Finding patterns in csv sheets with KNIME?

I have a csv sheets with different columns and rows. One column (A) has different numbers in it. These numbers depend on the items of the remaining columns. I want to know now for each number of column (A) which items the others columns have and which are decisive so that number in column (A) is picked.

Hi @Jinni

Can you supplement your question with a sample in a workable format of your current input and desired output? It’s a bit difficult to understand what you’re trying to achieve.

1 Like

I cant show you the actual data but I can give you an example. I have csv and in the first column (column A) are some numbers like (1068937). IN the other columns (B-Z) are other numbers or names. In total the csv has 30.000 rows but only 2.000 different numbers in the column A, so some numbers there appear more than one time. If the numbers in the column A are the same, I want to find out what the patterns of the other columns (B-Z) are. So for example, if the number in a row of the first column is 1068937, in the same row in column B must be a number between 5 and 10, in column C must be a name like “headquarters”, the row in column D must be empty and so on.
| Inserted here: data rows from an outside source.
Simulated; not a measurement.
{"formula": "CrMnAlB2", "space_group": "Amm2", "property": "magnetic ground state among collinear orders", "method": {"name": "r²SCAN", "program": "dft", "known_error": "On metals of V to Ni other than oxides and halides in our tests, it told rightly whether a magnet has a net moment or is an antiferromagnet in 82 of 96, made strong magnets' net moments 14% too large on average, and gave moments to 13 of 22 that have no magnetic order. Its competing phases and elements may have used one too. Put on one zero, their energies agreed within 0.13 meV per atom in nine of ten, but about one magnetic run in fifty ended in another state."}, "notes": ["The moments are spins alone, and a site's is that within a sphere whose radius is about 0.4 of its atom's shortest bond.", "r²SCAN puts the magnetic metals Cr, Fe and Co too low in energy beside many of their compounds, so one that has been made can seem unstable, most of all where that element is among its competing phases.", "Plain r²SCAN's moments in the antiferromagnetic metals that we tested were about right where the measured ones are large, but 1 to 2 μB too high where those are about 2 μB or less. Plain r²SCAN also gives moments, small or large, to many metals that have no magnetic order."], "caution": "Some of these results are doubtful; see the notes after them.", "values": {"magnetic_order": "antiferromagnetic", "kind_of_order_is_decided_in_this_method": true, "net_moment_μB_per_formula_unit": 0.0, "site_moments_μB": {"Cr": [0.58, -0.58], "Mn": [1.96, -1.96]}, "list_of_orders": [{"order": "the ground state's order (spins opposed in half of the Cr–Mn pairs at 2.66 Å, all of the Cr–Cr pairs at 2.91 Å and none at 2.95 Å)", "energy_meV_per_magnetic_atom": -59}, {"order": "spins opposed in half of the Cr–Mn pairs at 2.66 Å, all of the Cr–Cr pairs at 2.91 Å and all at 2.95 Å (0.4 μB on Cr and 1.0 μB on Mn)", "energy_meV_per_magnetic_atom": -22}, {"order": "parallel spins on Mn with Cr opposed (0.4 μB on Cr)", "energy_meV_per_magnetic_atom": 0}]}, "structure": {"cell": {"a": 2.948, "b": 2.906, "c": 10.958}, "sites": [["Cr", "2a", 0, 0, 0], ["Mn", "2a", 0, 0, 0.2963], ["Al", "2b", 0.5, 0, 0.6484], ["B", "2b", 0.5, 0, 0.444], ["B", "2b", 0.5, 0, 0.855]], "relaxed_in": "r²SCAN", "starting_structure": "a calculated one from the Open Quantum Materials Database"}, "ground_state": {"method": "r²SCAN", "program": "dft", "energy_above_hull_meV_per_atom": 7}, "notes_on_the_results": {"notes": ["By their coarse meshes of k-points, the list's energies can be several meV off.", "Spins are opposed in half of the Cr–Mn pairs at 2.66 Å and in all of the Cr–Cr pairs at 2.91 Å.", "This is the lowest state found from 26 collinear starts. The list's distances and energies, per Cr or Mn atom, are from rougher runs with fewer k-points, on one structure close to the final one. With the two compared states relaxed and with the full k-points, this state lies 59 meV per Cr or Mn atom below the state whose large Mn spins are parallel. The list leaves out further states, from +23 up.", "In its magnetic order, a distortion strains the crystal by up to 0.2% and shifts atoms by up to 0.01 Å, which is averaged out in the structure that is given."]}}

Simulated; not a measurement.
{"formula": "Sc6SiP2S3", "space_group": "C2/m", "property": "plasma frequency and Fermi velocity", "method": {"name": "r²SCAN", "program": "The DFT code and BoltzTraP2 26.3.1", "known_error": "In our tests on 28 metals, its plasma frequencies missed the measured ones by 13% in the median and were mostly too high, most of all in the magnets Fe and FeSn, at 1.7 and 2.6 times the measured."}, "notes": ["BoltzTraP2 interpolated the bands from 770 irreducible k-points. The sums over the Fermi surface are at 300 K, without spin–orbit coupling. The plasma frequency is Drude's, unscreened. All electrons are taken to have one mean free path λ, which isn't calculated. Correlations that make electrons heavier are left out."], "structure": {"cell": {"a": 16.373, "b": 3.735, "c": 7.519, "beta": 103.65}, "sites": [["Sc", "4i", 0.1655, 0, 0.0882], ["Sc", "4i", 0.1696, 0, 0.5777], ["Sc", "4i", 0.4989, 0, 0.7512], ["Si", "2a", 0, 0, 0], ["P", "4i", 0.3332, 0, 0.6662], ["S", "2c", 0, 0, 0.5], ["S", "4i", 0.3325, 0, 0.1681]], "relaxed_in": "r²SCAN", "starting_structure": "a calculated one from the Alexandria database"}, "values": {"plasma_frequency_eV": 4.28, "rms_fermi_velocity_1e5_m_per_s": 6.82, "resistivity_times_mean_free_path_1e-16_ohm_m2": 18.7, "lowest_plasma_frequency_eV": 4.07, "highest_plasma_frequency_eV": 4.43, "resistivity_times_mean_free_path_along_best_axis_1e-16_ohm_m2": 17.4, "resistivity_times_mean_free_path_along_worst_axis_1e-16_ohm_m2": 20.5}, "ground_state": {"method": "r²SCAN", "program": "dft", "energy_above_hull_meV_per_atom": 20, "magnetic_order": "none"}, "notes_on_the_results": {"notes": ["The plasma frequency is 4.43 eV along b, 4.35 at 18° from [101] and 4.07 at 24° from [10−1], with a root mean square of 4.28. On their own k-mesh, these sums have 0.28 states per eV and atom at the Fermi level.", "The resistivity times λ is 17.4 × 10⁻¹⁶ Ω m² along b, 18.6 at 28° from the normal to the ab plane and 20.5 at 7° from [10−1], with a harmonic mean of 18.7."]}, "run_times": {"this_property": ["r²SCAN single point with band energies, 5 runs (12 atoms, 240 k-points): from 10 s (bands at 112 k-points) to 25 s (bands at 770 k-points) on 16 vCPUs (AMD EPYC), summing to 84 s.", "BoltzTraP2, band interpolation and Boltzmann transport, 3 runs (12 atoms, 5 bands): from 4 s (112 irreducible k-points) to 6 s (770 irreducible k-points) on 4 vCPUs (AMD EPYC), summing to 14 s.", "Together these used 23 vCPU-minutes."]}}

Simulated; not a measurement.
{"formula": "Rb2LaNpO6", "space_group": "Fm-3m", "property": "spin–orbit splittings at the band edges", "method": {"name": "r²SCAN with spin–orbit coupling", "program": "dft", "known_error": "In our tests on 11 semiconductors with no atom heavier than tellurium, r²SCAN's split-off energies were typically 5% under the measured ones (in Carrier and Wei, arXiv:cond-mat/0403409), while its gaps are usually too narrow, and its spin splittings have had only one test against measurement (Sakano et al., arXiv:1205.3005)."}, "notes": ["The bands, and so the gap, were made self-consistent with spin–orbit coupling, with no atom moved.", "The crystal has an inversion, which with time reversal keeps every level twofold, so no band's spins are split.", "The remaining notes are on the crystal's structure and ground state.", "Where empty 5f levels set the gap, that in r²SCAN can be far narrower than a hybrid functional's, and we haven't tested it against measurement.", "With spin–orbit coupling a gap in r²SCAN is usually too narrow, so it needn't be nearer the real one than the gap without."], "structure": {"cell": {"a": 8.846}, "sites": [["Rb", "8c", 0.25, 0.25, 0.25], ["La", "4a", 0, 0, 0], ["Np", "4b", 0.5, 0.5, 0.5], ["O", "24e", 0.2717, 0, 0]], "relaxed_in": "r²SCAN", "starting_structure": "a calculated one from the Alexandria database"}, "values": {"r²SCAN_gap_without_the_coupling_eV": 1.36, "r²SCAN_gap_with_the_coupling_eV": 0.95, "valence_top_at": "Γ", "conduction_bottom_at": "L", "valence_spin_splitting_meV": 0, "valence_spin_splitting_coefficient_α_eV_Å": 0, "conduction_spin_splitting_meV": 0, "conduction_spin_splitting_coefficient_α_eV_Å": 0}, "ground_state": {"method": "r²SCAN", "program": "dft", "energy_above_hull_meV_per_atom": 14, "magnetic_order": "none"}, "notes_on_the_results": {"notes": ["Without the coupling, the valence edge at Γ is a threefold level. With it, the second pair of levels there lies under 1 meV lower than the first, and the third 569 meV lower. The closest fit to one threefold level has a split-off energy of 569 meV. That doesn't count as a value, since without the coupling another level lies only 239 meV beyond it, and may be among those pairs.", "Without the coupling, the conduction edge isn't a threefold level that lies clear of the other bands, so it gets no split-off energy."]}, "run_times": {"this_property": ["r²SCAN+SOC single point with band energies (10 atoms, 4×4×4 k-mesh, with a search for the band edges over many further k-points): 13 s on 16 vCPUs (AMD EPYC)."]}}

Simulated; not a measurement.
{"formula": "MgTiNi2Sb2", "space_group": "I-42d", "property": "elastic stiffness", "method": {"name": "r²SCAN, from the stresses under strains of about 1% with the atoms relaxed, at 0 K", "program": "dft", "known_error": "In our tests of r²SCAN on semiconductors and insulators without moments, the bulk modulus was typically 6% from the measured one (167 crystals), and the shear modulus 4%, mostly too high (57)."}, "notes": ["The constants are the independent ones, in Voigt's notation, with x along a and y in the plane of a and b.", "The first three moduli are a polycrystal's, as Hill's means of Reuss's and Voigt's bounds, and they give the sound speeds and the Debye temperature. The hydrostatic bulk modulus is a single crystal's, in the limit of zero pressure. The minimum conductivity is Cahill's estimate of what vibrations alone would carry in the same solid fully disordered, at high temperature, and isn't the crystal's.", "An elastically stable crystal can still have unstable vibrations.", "The values leave out spin–orbit coupling."], "caution": "The crystal's structure or ground state is in some doubt; see the notes after the results.", "values": {"bulk_modulus_GPa": 116, "shear_modulus_GPa": 72.5, "young_modulus_GPa": 180, "poisson_ratio": 0.24, "elastically_stable": true, "elastic_constants_GPa": {"C11": 210, "C12": 69.8, "C13": 66.9, "C33": 213, "C44": 73.9, "C66": 71.2}, "density_g_per_cm3": 6.81, "hydrostatic_bulk_modulus_GPa": 116, "bulk_modulus_bounds_GPa": [116, 116], "shear_modulus_bounds_GPa": [72.5, 72.5], "universal_anisotropy_index": 0.0, "bulk_over_shear_modulus": 1.6, "young_moduli_along_x_y_z_GPa": [177, 177, 182], "linear_compressibilities_along_x_y_z_per_TPa": [2.88, 2.88, 2.88], "longitudinal_sound_speed_km_per_s": 5.59, "transverse_sound_speed_km_per_s": 3.26, "mean_sound_speed_km_per_s": 3.62, "debye_temperature_K": 414, "minimum_lattice_thermal_conductivity_W_per_m_K": 1.0}, "structure": {"cell": {"a": 5.952, "c": 11.931}, "sites": [["Mg", "4a", 0, 0, 0], ["Ti", "4b", 0, 0, 0.5], ["Ni", "8d", 0.2689, 0.25, 0.125], ["Sb", "8c", 0, 0, 0.2468]], "relaxed_in": "r²SCAN", "starting_structure": "a calculated one from the Open Quantum Materials Database"}, "ground_state": {"method": "r²SCAN", "program": "dft", "energy_above_hull_meV_per_atom": 0, "magnetic_order": "none"}, "notes_on_the_results": {"notes": ["The remaining notes are on the crystal's structure and ground state.", "Without spin–orbit coupling, a narrow gap in r²SCAN of a compound of Sb, Te, Hg or Tl can be too wide as well as too narrow."]}, "run_times": {"this_property": ["r²SCAN relaxation in a fixed cell for the elastic constants, 4 runs (12 atoms, 12×12×12 k-mesh): from 3.9 min (4 steps) to 11 min (5 steps) on 16 vCPUs (AMD EPYC), summing to 27 min."]}}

So I want to know which column influences the number in column A and how. Do you know what I mean?

Hi @Jinni

No, not really, unfortunately. And this sounds like something where you will give us some incomplete scenario (a case that does not cover all the cases) where we will spend time and effort to solve and you will then come back saying that you have another sample that does not satisfy what was done and where we might have to start all over again. I’m afraid that this will turn into so many back and forth for clarification.

If you cannot provide the real data, which is understandable because of privacy issues, can you build some fake data to support what you are trying to explain? I know this requires additional work for you, but in the end, you need to help us help you :slight_smile:

We also need to know what the results should look like. I mean, for example, “I want to find out what the patterns of the other columns (B-Z) are” and “I want to know which column influences the number in column A and how”, what does that translate to? How should this be represented in the result?


At first it sounds like a scenario for one or multiple duplicate row checks whereby you keep the duplicate rows and then analyse the results but I can echo Bruno’s message.

This topic was automatically closed 90 days after the last reply. New replies are no longer allowed.